Let $E\subset[a,b]$.
How can we show that:
$\exists F \in F_\sigma$: $F\subseteq E$ and $\mu^*(F)=\mu^*(E)$
Can we conclude that $E$ is measurable?
Let $E\subset[a,b]$.
How can we show that:
$\exists F \in F_\sigma$: $F\subseteq E$ and $\mu^*(F)=\mu^*(E)$
Can we conclude that $E$ is measurable?
I think $E$ must be measurable since there is a non-measurable set $H$ in $[a,b]$ such that for any measurable subset $A$ of $H$,we have $μ(A)=μ^*(A)=0$ but $μ^*(H)>0$.
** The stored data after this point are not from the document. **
Relaxed structures: TaS2

Sheets with different numbers of (0001) layers were taken from layered TaS2, stacked as in the bulk. Each sheet stands free in vacuum, and its atoms and in-plane lattice relaxed.

TaS2 (R-3m), relaxed in PBE+D3(BJ) (VASP):
{"group": "R-3m", "cell": {"a": 3.328, "c": 35.198}, "sites": [["S", "6c", 0, 0, 0.2073], ["S", "6c", 0, 0, 0.3715], ["Ta", "6c", 0, 0, 0.082]]}

TaS2 (R-3m), relaxed in rev-vdW-DF2 (CP2K):
{"group": "R-3m", "cell": {"a": 3.348, "c": 35.587}, "sites": [["S", "6c", 0, 0, 0.2079], ["S", "6c", 0, 0, 0.3724], ["Ta", "6c", 0, 0, 0.0822]]}

A sheet of TaS2 (R-3m), 1 layer, relaxed in PBE+D3(BJ) (VASP):
3
Lattice="3.3426 0 0 -1.6713 2.8948 0 0 0 16.0911" pbc="T T F"
S 1.671 0.965 6.502
Ta 0 0 8.045
S 0 1.93 9.588

A sheet of TaS2 (R-3m), 2 layers, relaxed in PBE+D3(BJ) (VASP):
6
Lattice="3.3356 0 0 -1.6678 2.8887 0 0 0 22.0434" pbc="T T F"
S 1.668 0.963 6.495
Ta 0 0 8.044
S 0 1.926 9.584
S 0 0 12.459
Ta 0 1.926 13.999
S 1.668 0.963 15.548

A sheet of TaS2 (R-3m), 2 layers, relaxed in rev-vdW-DF2 (CP2K):
6
Lattice="3.3506 0 0 -1.6753 2.9017 0 0 0 22.0434" pbc="T T F"
S 1.675 0.967 6.487
Ta 0 0 8.025
S 0 1.934 9.558
S 0 0 12.486
Ta 0 1.934 14.018
S 1.675 0.967 15.556

A sheet of TaS2 (R-3m), 4 layers, relaxed in PBE+D3(BJ) (VASP):
12
Lattice="3.3327 0 0 -1.6664 2.8862 0 0 0 33.7721" pbc="T T F"
S 1.666 0.962 6.504
Ta 0 0 8.054
S 0 1.924 9.595
S 0 0 12.458
Ta 0 1.924 14.002
S 1.666 0.962 15.544
S 0 0 18.228
Ta 0 1.924 19.77
S 1.666 0.962 21.314
S 0 1.924 24.177
Ta 1.666 0.962 25.719
S 0 0 27.268

A sheet of TaS2 (R-3m), 4 layers, relaxed in rev-vdW-DF2 (CP2K):
12
Lattice="3.3502 0 0 -1.6751 2.9014 0 0 0 33.7721" pbc="T T F"
S 1.675 0.967 6.429
Ta 0 0 7.967
S 0 1.934 9.5
S 0 0 12.43
Ta 0 1.934 13.965
S 1.675 0.967 15.498
S 0 0 18.274
Ta 0 1.934 19.807
S 1.675 0.967 21.342
S 0 1.934 24.272
Ta 1.675 0.967 25.805
S 0 0 27.343

Relaxed point defects in Ir3Si2 (P-3m1)

Each is one defect in a periodic cell, named by the atoms that it adds and removes. Nearby atoms may have rearranged, and its site needn't be the most stable one. Unless it was free, the lattice is the bulk crystal's, which may come from another functional.

One interstitial H atom (HIr24Si16), relaxed in r2SCAN with the lattice free:
41
Lattice="3.9982 6.9082 0.0031 0 0.0047 10.2551 0 -13.8211 -10.2613" pbc="T T T"
H 0.002 -13.356 -8.639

WLOG,let $a=0,b=1$.Define an equivalence relation ~ on $[0,1]$ s.t. $a$~$b \iff a-b \in \mathbb{Q}$.Let $H$ be the representatives of each equivalence class.Then $[0,1] \subseteq \bigcup_{q\in [0,1] \cap\mathbb{Q}}(H+q)\subseteq [-1,2]$.It can shown that $H$ is not measurable and for every measurable subset $A$ of $H$,we have $μ(A)=0$.However,$μ^*(H)>0$,otherwise $H$ is measurable since $μ$ is complete measurable.